On 07/22/2015 03:30 PM, Andrew Morton wrote:
> On Wed, 22 Jul 2015 15:19:54 -0700 Davidlohr Bueso <dave@...olabs.net> wrote:
>
>>>
>>> I didn't know that libhugetlbfs has tests.  I wonder if that makes
>>> tools/testing/selftests/vm's hugetlbfstest harmful?
>>
>> Why harmful? Redundant, maybe(?).
>
> The presence of the in-kernel tests will cause people to add stuff to
> them when it would be better if they were to apply that effort to
> making libhugetlbfs better.  Or vice versa.
>
> Mike's work is an example.  Someone later makes a change to hugetlbfs, runs
> the kernel selftest and says "yay, everything works", unaware that they
> just broke fallocate support.
>
>> Does anyone even use selftests for
>> hugetlbfs regression testing? Lets see, we also have these:
>>
>> - hugepage-{mmap,shm}.c
>> - map_hugetlb.c
>>
>> There's probably a lot of room for improvement here.
>
> selftests is a pretty scrappy place.  It's partly a dumping ground for
> things so useful test code doesn't just get lost and bitrotted.  Partly
> a framework so people who add features can easily test them.

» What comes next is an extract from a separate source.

["O", 0.4064, 0.3376, 0.7448], ["Ge", 0.3951, 0.5225, 0.8271]]}, "definitions": "The barrier for holes is the channel's valence edge less the insulator's, and that for electrons is the insulator's conduction edge less the channel's. By our own rule, the glass's valence edge passes over one filled level for every 20 anions, which in oxides usually puts it 0.2 to 0.7 eV under the highest, and with nitrogen can put it further. Its conduction edge passes over up to as many empty levels that are spread over fewer than ten atoms.", "notes_on_the_results": {"why_null": "Most of this design's stacks have no gap, so charge can cross their interfaces and pin the line-up. The mean barriers are left null, as are those of each stack with no gap."}, "run_times": ["r²SCAN and HSE06 on the channel's crystal in our DFT code (8 atoms): 26 s on 16 vCPUs (Intel Xeon).", "melt, quench and vibrations of the glass with PET-MAD, 6 runs (120 atoms): 2,340 to 3,196 s each on 4 vCPUs (AMD EPYC).", "r²SCAN relaxation of the glass in our DFT code, 6 runs (120 atoms): 107 to 389 s each on 16 vCPUs (AMD EPYC, Intel Xeon).", "levels of the glass in our DFT code, once with HSE06 and twice with dielectric-dependent PBE0, 6 runs (120 atoms): 426 to 855 s each on 16 vCPUs (AMD EPYC, Intel Xeon).", "melt and quench of the insulator on the channel with PET-MAD, 10 runs (224 atoms): 963 to 1,662 s each on 16 vCPUs (AMD EPYC, Intel Xeon).", "r²SCAN relaxation of the stack in our DFT code, 10 runs (224 atoms): 125 to 294 s each on 16 vCPUs (AMD EPYC, Intel Xeon)."]}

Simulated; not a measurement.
{"formula": "LaY2SnC", "space_group": "P4/mmm", "property": "Bader charges", "method": {"name": "r²SCAN, with Bader's analysis of the density", "program": "our DFT code", "known_error": "In our tests on over 100 crystals, our DFT code's and VASP's mean charges of an element differed by 0.01 e in the median, and by about 0.3 e at most, in perchlorates, where our DFT code's match a calculation with all the electrons."}, "notes": ["A Bader charge is not an oxidation state: in a salt it's usually smaller, and in an alloy it also counts how the atoms share the space.", "Our own script averages the atoms' charges, and gives any maximum of the density on a bond between two like atoms of a non-metal or metalloid to those atoms.", "Electrons between the atoms, as in an electride, count as an atom's unless the density has a maximum there.", "The values leave out spin–orbit coupling."], "structure": {"cell": {"a": 4.934, "c": 5.178}, "sites": [["La", "1a", 0, 0, 0], ["Y", "2e", 0, 0.5, 0.5], ["Sn", "1c", 0.5, 0.5, 0], ["C", "1b", 0, 0, 0.5]], "relaxed_in": "r²SCAN", "starting_structure": "a calculated one from the Alexandria database"}, "values": {"mean_charges_e": {"La": 1.34, "Y": 1.57, "Sn": -2.19, "C": -2.28}, "mean_basin_volumes_Å3": {"La": 23.5, "Y": 18.0, "Sn": 47.3, "C": 19.3}}, "ground_state": {"method": "r²SCAN", "program": "our DFT code", "energy_above_hull_meV_per_atom": 43, "magnetic_order": "none"}, "run_times": {"this_property": ["Our DFT code, r²SCAN single point with Bader charges (5 atoms, 686 k-points): 13 s on 4 vCPUs (AMD EPYC)."]}}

Partly to
> provide tools to architecture maintainers when they wire up new
> syscalls and the like.
>
> Unless there's some good reason to retain the hugetlb part of
> selftests, I'm thinking we should just remove it to avoid
> distracting/misleading people.  Or possibly move the libhugetlbfs test
> code into the kernel tree and maintain it there.

Adding Eric as he is the libhugetlbfs maintainer.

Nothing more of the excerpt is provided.